### Assigned task
Begin at the top of the records and copy each line exactly. The line containing "Answer: work function 4.26 eV" is the last one to include.

### Data for processing
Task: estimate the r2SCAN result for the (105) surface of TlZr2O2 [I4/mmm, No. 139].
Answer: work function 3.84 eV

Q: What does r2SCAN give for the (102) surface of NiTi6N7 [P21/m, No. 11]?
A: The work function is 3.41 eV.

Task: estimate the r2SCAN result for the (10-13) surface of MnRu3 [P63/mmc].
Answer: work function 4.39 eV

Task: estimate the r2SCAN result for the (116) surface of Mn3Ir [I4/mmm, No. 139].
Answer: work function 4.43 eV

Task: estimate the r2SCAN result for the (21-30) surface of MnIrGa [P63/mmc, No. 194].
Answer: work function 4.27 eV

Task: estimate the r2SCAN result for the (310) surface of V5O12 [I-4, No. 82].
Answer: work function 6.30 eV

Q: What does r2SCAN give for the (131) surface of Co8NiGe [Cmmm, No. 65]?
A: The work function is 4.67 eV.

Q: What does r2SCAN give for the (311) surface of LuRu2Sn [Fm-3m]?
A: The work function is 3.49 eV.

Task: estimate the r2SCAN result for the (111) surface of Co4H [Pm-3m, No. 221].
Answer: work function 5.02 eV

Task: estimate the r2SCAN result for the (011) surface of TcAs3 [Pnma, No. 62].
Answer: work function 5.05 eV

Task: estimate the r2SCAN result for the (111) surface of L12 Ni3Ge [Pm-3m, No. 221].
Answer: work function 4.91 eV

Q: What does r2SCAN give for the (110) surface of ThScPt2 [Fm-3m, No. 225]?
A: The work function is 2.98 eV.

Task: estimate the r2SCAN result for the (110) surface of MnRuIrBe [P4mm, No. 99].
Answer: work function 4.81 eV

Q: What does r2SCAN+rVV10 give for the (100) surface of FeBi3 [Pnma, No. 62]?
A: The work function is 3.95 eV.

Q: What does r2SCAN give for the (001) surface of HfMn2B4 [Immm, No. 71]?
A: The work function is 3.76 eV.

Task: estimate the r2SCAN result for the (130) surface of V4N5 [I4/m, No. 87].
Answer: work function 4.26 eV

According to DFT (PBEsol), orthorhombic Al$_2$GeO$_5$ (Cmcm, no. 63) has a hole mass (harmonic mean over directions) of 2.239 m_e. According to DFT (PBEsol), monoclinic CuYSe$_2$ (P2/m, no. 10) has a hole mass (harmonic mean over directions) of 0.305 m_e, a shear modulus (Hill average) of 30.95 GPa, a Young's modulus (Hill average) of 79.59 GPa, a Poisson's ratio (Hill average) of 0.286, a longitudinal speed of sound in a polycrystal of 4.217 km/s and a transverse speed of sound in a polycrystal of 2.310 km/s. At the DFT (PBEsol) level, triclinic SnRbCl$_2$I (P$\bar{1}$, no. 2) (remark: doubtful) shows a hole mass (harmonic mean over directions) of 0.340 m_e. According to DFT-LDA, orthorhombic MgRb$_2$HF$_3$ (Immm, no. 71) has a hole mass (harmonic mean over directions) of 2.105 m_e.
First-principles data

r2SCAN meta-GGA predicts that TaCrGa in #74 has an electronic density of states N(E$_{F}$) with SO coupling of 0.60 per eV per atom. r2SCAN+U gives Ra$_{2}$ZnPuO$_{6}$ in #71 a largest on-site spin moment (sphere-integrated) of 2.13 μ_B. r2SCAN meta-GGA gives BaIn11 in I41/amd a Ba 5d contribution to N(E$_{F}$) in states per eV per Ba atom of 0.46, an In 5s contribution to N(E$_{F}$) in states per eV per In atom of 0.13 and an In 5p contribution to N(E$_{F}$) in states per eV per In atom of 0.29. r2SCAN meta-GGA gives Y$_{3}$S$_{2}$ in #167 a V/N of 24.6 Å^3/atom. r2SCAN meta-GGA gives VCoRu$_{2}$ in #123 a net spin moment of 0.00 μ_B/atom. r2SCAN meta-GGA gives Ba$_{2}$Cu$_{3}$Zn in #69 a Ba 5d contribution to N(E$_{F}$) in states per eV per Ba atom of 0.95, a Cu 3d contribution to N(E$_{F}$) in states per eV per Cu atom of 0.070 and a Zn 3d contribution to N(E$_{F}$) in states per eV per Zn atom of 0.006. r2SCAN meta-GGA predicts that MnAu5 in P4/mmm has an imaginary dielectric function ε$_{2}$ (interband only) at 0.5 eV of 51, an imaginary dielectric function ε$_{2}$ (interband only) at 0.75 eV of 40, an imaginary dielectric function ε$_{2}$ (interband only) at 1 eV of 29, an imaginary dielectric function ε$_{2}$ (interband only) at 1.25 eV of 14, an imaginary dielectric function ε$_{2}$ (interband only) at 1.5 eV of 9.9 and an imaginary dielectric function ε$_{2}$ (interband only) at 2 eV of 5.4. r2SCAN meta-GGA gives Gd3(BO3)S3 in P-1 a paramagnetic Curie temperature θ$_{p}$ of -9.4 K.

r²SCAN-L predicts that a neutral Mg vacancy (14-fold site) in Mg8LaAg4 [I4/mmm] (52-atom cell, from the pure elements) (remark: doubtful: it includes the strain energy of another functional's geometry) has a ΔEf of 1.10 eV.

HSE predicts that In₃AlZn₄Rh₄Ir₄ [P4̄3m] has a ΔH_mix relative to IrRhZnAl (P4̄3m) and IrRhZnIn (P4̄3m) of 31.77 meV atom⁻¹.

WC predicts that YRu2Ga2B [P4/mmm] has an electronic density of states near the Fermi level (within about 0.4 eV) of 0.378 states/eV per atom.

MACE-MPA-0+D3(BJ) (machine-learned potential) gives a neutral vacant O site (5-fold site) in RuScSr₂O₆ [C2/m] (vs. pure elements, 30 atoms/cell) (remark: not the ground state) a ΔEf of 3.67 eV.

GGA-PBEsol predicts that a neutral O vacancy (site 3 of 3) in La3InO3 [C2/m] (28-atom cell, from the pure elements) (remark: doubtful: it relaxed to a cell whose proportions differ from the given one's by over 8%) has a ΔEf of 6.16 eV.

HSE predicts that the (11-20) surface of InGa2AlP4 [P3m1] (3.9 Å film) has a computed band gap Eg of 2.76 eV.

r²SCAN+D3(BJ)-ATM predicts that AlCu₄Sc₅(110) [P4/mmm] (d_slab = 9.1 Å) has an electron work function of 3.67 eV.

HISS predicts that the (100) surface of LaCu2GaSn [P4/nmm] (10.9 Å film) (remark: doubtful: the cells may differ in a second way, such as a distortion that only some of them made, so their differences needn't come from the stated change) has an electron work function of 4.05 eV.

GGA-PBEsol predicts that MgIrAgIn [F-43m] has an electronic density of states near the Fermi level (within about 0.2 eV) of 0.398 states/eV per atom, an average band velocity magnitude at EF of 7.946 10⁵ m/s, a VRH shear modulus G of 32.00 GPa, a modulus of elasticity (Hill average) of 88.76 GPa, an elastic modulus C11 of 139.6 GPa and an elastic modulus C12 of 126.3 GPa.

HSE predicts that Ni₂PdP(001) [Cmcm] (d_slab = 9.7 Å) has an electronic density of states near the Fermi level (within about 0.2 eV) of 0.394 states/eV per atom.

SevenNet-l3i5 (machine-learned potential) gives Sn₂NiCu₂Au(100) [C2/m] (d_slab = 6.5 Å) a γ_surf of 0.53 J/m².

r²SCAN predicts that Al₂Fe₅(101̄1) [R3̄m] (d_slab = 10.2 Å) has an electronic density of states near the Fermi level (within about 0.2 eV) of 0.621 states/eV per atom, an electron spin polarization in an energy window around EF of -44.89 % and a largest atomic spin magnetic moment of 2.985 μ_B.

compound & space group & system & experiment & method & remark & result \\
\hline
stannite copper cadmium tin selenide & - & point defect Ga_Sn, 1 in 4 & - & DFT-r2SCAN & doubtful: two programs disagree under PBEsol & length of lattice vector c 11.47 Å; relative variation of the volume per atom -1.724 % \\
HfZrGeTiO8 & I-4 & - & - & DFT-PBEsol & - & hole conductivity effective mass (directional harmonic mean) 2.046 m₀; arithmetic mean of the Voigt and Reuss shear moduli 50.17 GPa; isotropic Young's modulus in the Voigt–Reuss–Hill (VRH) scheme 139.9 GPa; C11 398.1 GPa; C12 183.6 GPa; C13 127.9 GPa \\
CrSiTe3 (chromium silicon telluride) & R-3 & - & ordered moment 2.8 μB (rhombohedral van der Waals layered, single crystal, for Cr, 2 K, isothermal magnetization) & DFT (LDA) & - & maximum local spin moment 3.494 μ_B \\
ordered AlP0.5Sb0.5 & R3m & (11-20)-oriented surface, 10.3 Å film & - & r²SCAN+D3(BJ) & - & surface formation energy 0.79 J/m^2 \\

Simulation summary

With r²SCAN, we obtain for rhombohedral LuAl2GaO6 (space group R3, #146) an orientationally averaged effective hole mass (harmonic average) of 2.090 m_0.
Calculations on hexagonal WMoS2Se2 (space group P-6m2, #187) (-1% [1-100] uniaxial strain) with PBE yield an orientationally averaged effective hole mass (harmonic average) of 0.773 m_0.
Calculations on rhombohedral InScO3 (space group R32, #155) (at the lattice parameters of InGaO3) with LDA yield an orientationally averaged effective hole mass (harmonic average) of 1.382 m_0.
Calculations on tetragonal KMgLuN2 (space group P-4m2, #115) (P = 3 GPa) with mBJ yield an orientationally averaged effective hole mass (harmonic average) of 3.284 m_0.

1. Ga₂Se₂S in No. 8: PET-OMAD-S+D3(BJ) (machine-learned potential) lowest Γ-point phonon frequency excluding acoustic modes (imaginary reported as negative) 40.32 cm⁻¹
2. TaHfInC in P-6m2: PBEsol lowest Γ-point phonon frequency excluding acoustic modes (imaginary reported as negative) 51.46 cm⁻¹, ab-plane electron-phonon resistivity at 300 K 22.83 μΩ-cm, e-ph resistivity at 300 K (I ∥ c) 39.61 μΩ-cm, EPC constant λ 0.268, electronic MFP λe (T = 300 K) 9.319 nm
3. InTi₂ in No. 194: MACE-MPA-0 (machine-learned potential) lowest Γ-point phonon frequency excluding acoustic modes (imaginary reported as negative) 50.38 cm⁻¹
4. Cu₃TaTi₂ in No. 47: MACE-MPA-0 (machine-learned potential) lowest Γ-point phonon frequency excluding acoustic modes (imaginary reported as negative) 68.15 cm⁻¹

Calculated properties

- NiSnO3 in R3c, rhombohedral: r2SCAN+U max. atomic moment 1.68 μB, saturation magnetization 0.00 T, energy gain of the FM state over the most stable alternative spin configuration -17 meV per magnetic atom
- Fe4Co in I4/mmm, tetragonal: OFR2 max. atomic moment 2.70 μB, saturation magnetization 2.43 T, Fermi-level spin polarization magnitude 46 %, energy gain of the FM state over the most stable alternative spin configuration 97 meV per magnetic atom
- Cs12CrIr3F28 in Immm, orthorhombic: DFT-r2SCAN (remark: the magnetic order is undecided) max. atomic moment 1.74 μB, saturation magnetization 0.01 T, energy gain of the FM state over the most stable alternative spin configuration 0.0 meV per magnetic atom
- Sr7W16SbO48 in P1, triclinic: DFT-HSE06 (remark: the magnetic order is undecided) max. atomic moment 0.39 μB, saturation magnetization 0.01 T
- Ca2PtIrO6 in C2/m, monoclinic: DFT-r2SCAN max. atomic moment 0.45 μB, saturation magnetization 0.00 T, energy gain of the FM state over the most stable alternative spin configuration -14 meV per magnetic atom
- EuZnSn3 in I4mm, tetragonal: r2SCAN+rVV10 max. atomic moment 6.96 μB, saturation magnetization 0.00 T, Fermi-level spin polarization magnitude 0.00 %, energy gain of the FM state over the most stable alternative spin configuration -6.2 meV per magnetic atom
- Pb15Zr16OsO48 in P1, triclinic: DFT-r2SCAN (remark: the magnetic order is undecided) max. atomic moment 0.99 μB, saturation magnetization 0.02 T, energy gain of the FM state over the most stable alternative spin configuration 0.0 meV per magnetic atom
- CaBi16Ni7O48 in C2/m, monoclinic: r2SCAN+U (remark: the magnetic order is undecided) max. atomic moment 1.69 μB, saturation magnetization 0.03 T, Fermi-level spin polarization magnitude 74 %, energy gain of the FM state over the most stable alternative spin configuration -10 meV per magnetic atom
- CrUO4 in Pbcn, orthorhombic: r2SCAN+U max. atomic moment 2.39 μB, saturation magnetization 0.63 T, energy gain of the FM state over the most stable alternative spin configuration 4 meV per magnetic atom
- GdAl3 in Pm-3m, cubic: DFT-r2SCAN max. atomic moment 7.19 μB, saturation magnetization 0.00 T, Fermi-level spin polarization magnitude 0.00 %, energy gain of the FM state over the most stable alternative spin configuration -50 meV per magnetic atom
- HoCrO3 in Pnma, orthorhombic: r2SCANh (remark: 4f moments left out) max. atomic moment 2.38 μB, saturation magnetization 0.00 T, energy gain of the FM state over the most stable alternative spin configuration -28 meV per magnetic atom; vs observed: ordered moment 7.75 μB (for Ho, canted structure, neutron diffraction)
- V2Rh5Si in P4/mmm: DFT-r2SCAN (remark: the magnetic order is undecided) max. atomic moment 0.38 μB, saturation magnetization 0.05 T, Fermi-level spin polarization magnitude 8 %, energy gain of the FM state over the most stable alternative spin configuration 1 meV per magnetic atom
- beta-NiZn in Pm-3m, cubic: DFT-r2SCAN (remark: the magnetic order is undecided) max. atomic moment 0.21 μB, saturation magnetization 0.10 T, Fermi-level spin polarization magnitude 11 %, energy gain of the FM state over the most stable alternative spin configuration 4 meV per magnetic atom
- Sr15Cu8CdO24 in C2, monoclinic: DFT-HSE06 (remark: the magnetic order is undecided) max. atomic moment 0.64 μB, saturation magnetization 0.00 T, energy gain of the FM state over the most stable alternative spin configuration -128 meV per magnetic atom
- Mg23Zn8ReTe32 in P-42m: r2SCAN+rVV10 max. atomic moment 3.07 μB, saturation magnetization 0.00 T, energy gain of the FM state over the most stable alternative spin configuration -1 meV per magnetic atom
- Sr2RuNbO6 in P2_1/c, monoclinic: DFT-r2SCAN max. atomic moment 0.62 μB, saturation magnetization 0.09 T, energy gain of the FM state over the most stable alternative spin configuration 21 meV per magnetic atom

### Result below
Task: estimate the r2SCAN result for the (105) surface of TlZr2O2 [I4/mmm, No. 139].
Answer: work function 3.84 eV

Q: What does r2SCAN give for the (102) surface of NiTi6N7 [P21/m, No. 11]?
A: The work function is 3.41 eV.

Task: estimate the r2SCAN result for the (10-13) surface of MnRu3 [P63/mmc].
Answer: work function 4.39 eV

Task: estimate the r2SCAN result for the (116) surface of Mn3Ir [I4/mmm, No. 139].
Answer: work function 4.43 eV

Task: estimate the r2SCAN result for the (21-30) surface of MnIrGa [P63/mmc, No. 194].
Answer: work function 4.27 eV

Task: estimate the r2SCAN result for the (310) surface of V5O12 [I-4, No. 82].
Answer: work function 6.30 eV

Q: What does r2SCAN give for the (131) surface of Co8NiGe [Cmmm, No. 65]?
A: The work function is 4.67 eV.

Q: What does r2SCAN give for the (311) surface of LuRu2Sn [Fm-3m]?
A: The work function is 3.49 eV.

Task: estimate the r2SCAN result for the (111) surface of Co4H [Pm-3m, No. 221].
Answer: work function 5.02 eV

Task: estimate the r2SCAN result for the (011) surface of TcAs3 [Pnma, No. 62].
Answer: work function 5.05 eV

Task: estimate the r2SCAN result for the (111) surface of L12 Ni3Ge [Pm-3m, No. 221].
Answer: work function 4.91 eV

Q: What does r2SCAN give for the (110) surface of ThScPt2 [Fm-3m, No. 225]?
A: The work function is 2.98 eV.

Task: estimate the r2SCAN result for the (110) surface of MnRuIrBe [P4mm, No. 99].
Answer: work function 4.81 eV

Q: What does r2SCAN+rVV10 give for the (100) surface of FeBi3 [Pnma, No. 62]?
A: The work function is 3.95 eV.

Q: What does r2SCAN give for the (001) surface of HfMn2B4 [Immm, No. 71]?
A: The work function is 3.76 eV.

Task: estimate the r2SCAN result for the (130) surface of V4N5 [I4/m, No. 87].
Answer: work function 4.26 eV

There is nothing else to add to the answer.